Ten Top Tips for Working from home: Be Comfortable - Make sure that you have a workspace that is as comfortable as possible. Not everyone will have a dedicated workspace at home, but consider things like: Do you have a table at a comfortable height? Do you have a comfortable chair? Does the lighting produce glare and give you headaches? Ask your organisation’s Occupational Health team for advice if you’re having any problems – but one really important piece of advice is to get up and take regular breaks, especially if you are sitting on a hard chair.  Be Comfortable – When you’re working from home, you need to make sure that you are as comfortable as possible.

For example, sitting for extended periods of time comes with health impacts that we always try and mitigate when designing offices. Whilst not everyone will be able to have a designated workspace at home (and we’re certainly not expecting you to hire your own space planning expert or invest in the latest ergonomic desk chair) it is important to think about some of the basics that will keep you comfortable.

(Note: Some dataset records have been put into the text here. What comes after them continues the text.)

First-principles data

crystal & space group & method & volume per atom [Å^3/atom] & experiment \\
\hline
GaAl$_{2}$N$_{3}$ & Cm, #8 & r²SCANh & 11 & - \\
Ba$_{7}$Mo$_{4}$O$_{19}$ & C2/m, #12 & HSE06 & 15 & - \\
BaPdS$_{2}$ & Cmcm, #63 & HSE06+D3 & 24 & - \\
YSc$_{4}$Zr & Amm2, #38 & r²SCAN & 26 & - \\
Hf2Fe3Ir & P63/mmc & r²SCAN & 15 & - \\
Mg(N3)2 & Fddd & HSE06 & 20 & - \\
MgZn$_{9}$Al$_{2}$ & I4$_{1}$/amd, #141 & r²SCAN & 16 & - \\
Sr$_{2}$Rh$_{7}$P$_{6}$ & P$\bar{4}$2$_{1}$m, #113 & r²SCAN+rVV10 & 17 & volume 16.77 Å³/atom (diffraction) \\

Within offices, there is a lot of focus on ergonomics and occupational health. This doesn’t stop just because you are working from home. In fact, wherever you are working, you are still covered by the various workplace health and safety laws and ideally your employer should be helping you set yourself up to work in a safe and ergonomic manner. However, these are unprecedented times and we must do what we can with what is available. So some key things to think about are:

  • Your posture. If you are having to work on a laptop when you are used to monitors on a desk in the office you will have a tendency to hunch. Ideally try to hook up your laptop to a screen (do you have a spare small tv with an HDMI socket?) but if none is available then be aware of your posture, regularly reposition yourself and push you shoulders back and take break – get up and move around at least once an hour.
  • Your chair. It might be tempting to working curled up your sofa (or even the sun lounger if the weather improves) but this is not good for your posture. Its ok for a short while (and can be useful to vary your routine and posture) but a good chair is still the best place. Try to sit upright with your back supported (perhaps a cushion if your chair is hard)
  • Lighting – again in your office it will have probably been designed to minimise glare and make your screen easy to read without eyestrain – this may not be the case at home. Try to position yourself near a good light source that is not reflecting off your screen. Natural light is great, but obviously will shift around during the day, so re- position yourself if necessary.
  • Hydration – make sure you keep hydrated and have a water bottle or glass of water nearby
  • Safety – working at the kitchen table might be a solution but be aware of your power lead. No doubt it is trailing behind you to a worktop. How safe is this, be aware that it could be a trip hazard for you and your family.